I would choke, too, if I tried to pretend that the arguments over tariffs were not directly tied to the differences in economy between the industrial North and the agrarian South. Had the South invested as much in foundries and manufacturing as it did not raising a crop that needed to be exported to make a profit, then the attitude of the South toward tariffs woulod have more nearly resembled that of the North.
(This, by the way, is a point already established in this thread, so you might want to take the time to read what others have posted before throwing out old, discredited apologia of secessionists.)
Which still boils down to the issue of slavery being the primary cause for conflict.
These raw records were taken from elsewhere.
Calculated properties

Compound  Symmetry  System  Method  Remark  Result
Nb2MnPt9  P4/mmm, #123  -  PET-OMat-S (machine-learned potential)  -  arithmetic mean of the Voigt and Reuss shear moduli 90.37 GPa; E_VRH 239.0 GPa; single-crystal elastic constant C11 316.7 GPa; single-crystal elastic constant C12 180.7 GPa; single-crystal elastic constant C13 179.1 GPa; single-crystal elastic constant C33 304.2 GPa
Hf4SiC3  P63/mmc  -  DFT-r2SCAN  -  enthalpy of formation -1.06 eV/atom
MgRh6Ni  C2/m  -  DFT-r2SCAN  doubtful: the average over energy may be far from the value at the Fermi level itself, and can even change the other way  density of states within about 0.2 eV of the Fermi energy 0.940 states/eV per atom
MnCo  Pm-3m  -  GW (G₀W₀@PBEsol)  -  computed band gap 0.00 eV
VMoSi  Pnma  -  DFT-r2SCAN  -  enthalpy of formation -0.32 eV/atom
C14H14Br2N2OZn  P-1, #2  -  r²SCAN+D3(BJ)-ATM  doubtful  average electron effective mass 6.22 m₀
In4GaScP6  Pmm2, #25  -  DFT-HSE06  -  computed band gap 1.84 eV
MgAg2ZrSe4  I-4, #82  +3.6% biaxial strain in the (001) plane, other dimensions held  rMS-RPBEl  doubtful  average electron effective mass 0.70 m₀
InGa2NAsP  Pm, #6  Pm order with 56% unlike pairs  rMS-RPBEl  doubtful: it includes the strain energy of another functional's geometry  enthalpy of formation -0.13 eV/atom
ScSeCl  Pmmn, #59  -  HSE06+D3  -  atomic volume 25.4 Å³/atom
chromium(II) oxide  P42/mmc, #131  -  DFT-PBEsol  not the ground state  density of states within about 0.2 eV of the Fermi energy 0.580 states/eV per atom; average Fermi velocity 2.820 10⁵ m/s; spin polarization near the Fermi level 40.89 %; largest atomic spin magnetic moment 2.405 Bohr magnetons
Hf4Fe3Rh  P4/mmm  -  DFT-r2SCAN  -  enthalpy of formation -0.34 eV/atom
SmMnGa  P4/nmm, #129  -  MACE-MPA-0 (machine-learned potential)  -  arithmetic mean of the Voigt and Reuss shear moduli 24.23 GPa; E_VRH 62.48 GPa; single-crystal elastic constant C11 73.11 GPa; single-crystal elastic constant C12 26.94 GPa; single-crystal elastic constant C13 43.42 GPa; single-crystal elastic constant C33 77.01 GPa
Fe4CoNi3  P4/mmm, #123  -  DFT-r2SCAN  -  density of states within about 0.2 eV of the Fermi energy 0.670 states/eV per atom; spin polarization near the Fermi level -61.29 %; largest atomic spin magnetic moment 2.957 Bohr magnetons
Cd4HgS2Te3  Cm, #8  -  DFT-r2SCAN  -  atomic volume 31.1 Å³/atom
CaLu2O4  Fd-3m, #227  -  DFT-PBEsol  -  average electron effective mass 0.39 m₀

Within r2SCAN meta-GGA, rhombohedral NaVF3 (sodium vanadium fluoride) (R3c, #161) is found to have a ΔE_f of -3.02 eV/atom.
Th3P4-type titanium(IV) nitride (I-43d, #220) was studied in DFT (PBE), where its ΔE_f equals -1.23 eV/atom.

Computed values

Ba2CuMoO6 in I4/mmm / r²SCAN+U / electrons per atom (filled shells, Ba 5p) 5.9 / band centre from the valence band top (filled shells, Ba 5p) -10.46 eV / electrons per atom (filled shells, Cu 3d) 9.2 / band centre from the valence band top (filled shells, Cu 3d) -3.41 eV / electrons per atom (filled shells, Mo 4d) 3.4 / band centre from the valence band top (filled shells, Mo 4d) -4.11 eV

First-principles data

Within HSE06 on r2SCAN geometries, an O atom (bonded to 3 In and 1 Ga; 2.98 Å from the defect) at an O vacancy (charge +2; the missing O was bonded to 3 In and 1 Ga; nearest metals In at 2.2 Å, In at 2.4 Å, Ga at 2.6 Å, In at 2.8 Å and In at 3.8 Å) in amorphous In-Ga-Zn-O (In:Ga:Zn = 4:1:1) (remark: such values missed their lab check; a learned potential made the glass) is found to have a quadrupole coupling C_Q of ¹⁷O of 2.35 MHz.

And why did the Southern states care whether slavery would be allowed in the territories? Because the territories obviously would become states eventually, and the Southern ruling elite’s number-one political priority was to keep slave states in at least equal number with free states, thus keeping the Senate in balance between the two and forestalling any chance of federal legislation against slavery in the South. The South pushed for the Mexican-American War because they hoped to make new slave states out of the West – their disappointment in this regard was one of the precipitating factors of the Civil War. The same thinking was behind the Knights of the Golden Circle’s plan to make slave states out of territories in Central America and the Caribbean. All historians agree on all of this, with no dissent or revisionism whatsoever; it’s standard high-school-U.S.-history-class material.
Which is true. In 1860 had the South not seceded there would have been no abolition for a while. What most Northerners wanted was the Free states gradually outnumbering the slave ones and thus for abolition to happen. However when the South seceded the North until in the middle of the war conducted the war in the name of the Union rather than to abolish slavery and the South to in the end even began recruiting slaves as soldiers.
Regardless of whether or not the South seceded, Slavery was already becoming economically unviable (cotton could be obtained cheaper from India) and would have had to go in reasonably short order anyway.